▶ _TASK TO CARRY OUT_
From the page on escalation policies below, list the four levels in the sequence that starts with "Level 1: On-Call Schedule", giving everything stated for each level.

── DOCUMENT SECTION

Escalation Policies
Define who gets notified, when, and what happens if they don't respond.
Escalation Policies
Define who gets notified, when, and what happens if they don't respond.
How Escalation Works
When an incident triggers, NotifyHero walks through your escalation policy level by level:
- Level 1 — notify immediately (e.g., on-call engineer)
- Wait for acknowledgment
- If no response after the timeout → Level 2 (e.g., team lead)
- Continue until someone acknowledges or all levels are exhausted
Level 1: On-Call Schedule "Backend Primary" → wait 5 min
Level 2: On-Call Schedule "Backend Backup" → wait 10 min
Level 3: User "vp-engineering@your-company.com" → wait 15 min
Level 4: Repeat from Level 1
Creating an Escalation Policy
Go to Settings → Escalation Policies → New Policy.

────
── DATASET EXTRACT

An O atom (bonded to 2 In and 1 Ga; 2.81 Å from the defect) at interstitial H (charge +1; as a hydroxyl; nearest metals Ga at 2.4 Å, In at 2.7 Å, In at 2.8 Å, Ga at 2.9 Å and Zn at 3.0 Å) in amorphous indium gallium zinc oxide with an atomic ratio of In:Ga:Zn = 2:1:1 was studied in DFT (r2SCAN) (remark: not checked against measurements; a learned potential made the glass; without the cell's charged background, about 0.2 eV higher per unit of positive charge; with the core hole its sign may differ), where its initial-state O 1s binding energy relative to the average for oxygen in the defect-free film equals -0.08 eV and its defect-induced initial-state shift in the O 1s binding energy of the same atom equals 0.13 eV.
Within transition-state theory on HSE06-D3(BJ)//r²SCAN+rVV10, the reaction OH* + Hthd → thd* + H2O (Hthd = 2,2,6,6-tetramethyl-3,5-heptanedione (enol)) on amorphous SiO2 with 4.1 OH per 100 Å² of surface (at a gas pressure of 10 Pa, in a 1.45 nm² simulation cell) (remark: r2SCAN+rVV10 missed its lab check on sticking probabilities; one patch of a glass that a learned potential made; the slab has a lower form) is found to have a log10 of the net turnover frequency in s⁻¹ at 150 °C, neglecting competing reactions of -3.5, a log10 of the net turnover frequency in s⁻¹ at 250 °C, neglecting competing reactions of -2.9, a log10 of the net turnover frequency in s⁻¹ at 350 °C, neglecting competing reactions of -2.9 and a log10 of the net turnover frequency in s⁻¹ at 450 °C, neglecting competing reactions of -2.8.
Within ωB97M-V/SMD//B3LYP-D4, scission of the Si–N bond in a corner Si(OH)-NH moiety of the Si4(NH)6 cage, a molecular model of silicon nitride with H substituents at the remaining corners, by HF in an aqueous medium (with 3 extra explicit water molecules and 1 M etchant, via an associative route) (remark: this method missed its lab check) is found to have a Gibbs free energy of the reactant complex relative to the separated reactants at 25 °C of -3.2 kJ/mol, a relative Gibbs energy of TS1 (Si-F formation, 25 °C, separated reactants taken as zero) of 11.7 kJ/mol, a ΔGIM relative to the sum of the isolated reactants (adduct intermediate, T = 25 °C) of -46.3 kJ/mol, a Gibbs free energy of TS2 (Si–N bond cleavage) relative to the separated reactants at 25 °C of -44.1 kJ/mol and a relative Gibbs energy of the post-reaction complex (25 °C, separated reactants as zero) of -109.6 kJ/mol.
Within harmonic transition-state theory on RPBE//rev-vdW-DF2, BI3(ads) → BI2(ads) + I(ads) on Mo(110) at a B precoverage of 23.2 nm⁻² (surface cell area 1.12 nm²) is found to have a 300 °C reverse rate constant per site at unit coverages, log10(k/s⁻¹) of 4.8 and a reactive sticking coefficient at 300 °C (log10) of -4.0.
Within HSE06 on r²SCAN geometries, a Ga atom (bonded to 4 O; 3.43 Å from the defect) at an O vacancy holding two H (charge 0; as two H on metals; the missing O was bonded to 1 In and 2 Ga; nearest metals Ga at 1.9 Å, Ga at 2.0 Å, In at 2.2 Å, In at 3.5 Å and Ga at 3.7 Å) in amorphous In-Ga-O with In:Ga = 1:1 (remark: such values missed their lab check; a learned potential made the glass) is found to have a ⁷¹Ga C_Q of -15.2 MHz.
the gas-phase reaction Zn(acac)2(NMe3) → Zn(acac)2 + NMe3 (acac: acetylacetonato) was studied in a collision-limit estimate on r²SCAN-D4//PBE0-D3(BJ) (remark: not checked against measurements; at the collision or kT/h limit), where its upper bound on log10(k∞/s⁻¹) at 300 °C equals 13.1.
Within HSE06 on r²SCAN geometries, a Zn atom (bonded to 4 O; 3.86 Å from the defect) at an O vacancy holding two H (charge +2; as one H on metal and a hydroxyl; the missing O was bonded to 2 In and 2 Zn; nearest metals Zn at 1.9 Å, In at 2.0 Å, In at 2.3 Å, Zn at 3.0 Å and Zn at 3.5 Å) in amorphous In-Zn-O with In:Zn = 1:2 (remark: such values missed their lab check; a learned potential made the glass) is found to have a ⁶⁷Zn quadrupole coupling constant (C_Q) of 18.5 MHz.
An In atom (bonded to 5 O; to 6 O without the defect; 2.80 Å from the defect) at an O vacancy holding one H (charge +1; as H on metal; the missing O was bonded to 3 In; nearest metals In at 2.3 Å, In at 2.7 Å, In at 2.8 Å, In at 2.8 Å and In at 3.6 Å) in In2O3 with an amorphous structure was studied in LAK on r²SCAN geometries (remark: such values missed their lab check, which had only other elements; a learned potential made the glass), where its ¹¹⁵In NMR quadrupolar coupling parameter C_Q equals 367 MHz.
the reaction Ti(N(CH3)2)2(C2H5)Cl* → Ti(N(CH3)2)2Cl* + C2H5* on Al-terminated Al3Ti(110) was studied in rev-vdW-DF2 (remark: this method missed its lab check), where its activation energy from the adsorbed reactant equals 0.68 eV.

Simulation summary

crystal & space group & system & theory & result & lab value \\
\hline
LaZn2 & P6/mmm & at 3 GPa & DFT-PBEsol & a-axis lattice constant 4.568 Å; lattice parameter c 3.397 Å; ρ 7.296 g/cm^3; average distance from each atom to its closest neighbor 2.804 Å; smallest first-neighbour distance of zinc 2.637 Å; maximum first-shell Zn–neighbour separation r_max 2.637 Å & - \\
NbMoSe4 & No. 8 & +0.75% [100] uniaxial strain & r2SCAN+D3(BJ) & a-axis lattice constant 12.90 Å; lattice constant b 3.387 Å; lattice parameter c 5.870 Å; ρ 6.618 g/cm^3; average distance from each atom to its closest neighbor 2.546 Å; smallest first-neighbour distance of niobium 2.569 Å & - \\
RuRhCo6 & No. 25 & - & DFT-PBEsol & a-axis lattice constant 2.550 Å; lattice constant b 7.989 Å; lattice parameter c 4.415 Å; ρ 10.29 g/cm^3; average distance from each atom to its closest neighbor 2.447 Å; smallest first-neighbour distance of ruthenium 2.534 Å & - \\
Sr2MnS4 & No. 139 & - & DFT-PBEsol & a-axis lattice constant 4.537 Å; lattice parameter c 14.76 Å; ρ 3.918 g/cm^3; average distance from each atom to its closest neighbor 2.484 Å; smallest first-neighbour distance of strontium 2.910 Å; maximum first-shell Sr–neighbour separation r_max 3.221 Å & - \\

────

▶ _RESPONSE FOR THIS EXERCISE_
- Level 1: On-Call Schedule "Backend Primary" → wait 5 min
- Level 2: On-Call Schedule "Backend Backup" → wait 10 min
- Level 3: User "vp-engineering@your-company.com" → wait 15 min
- Level 4: Repeat from Level 1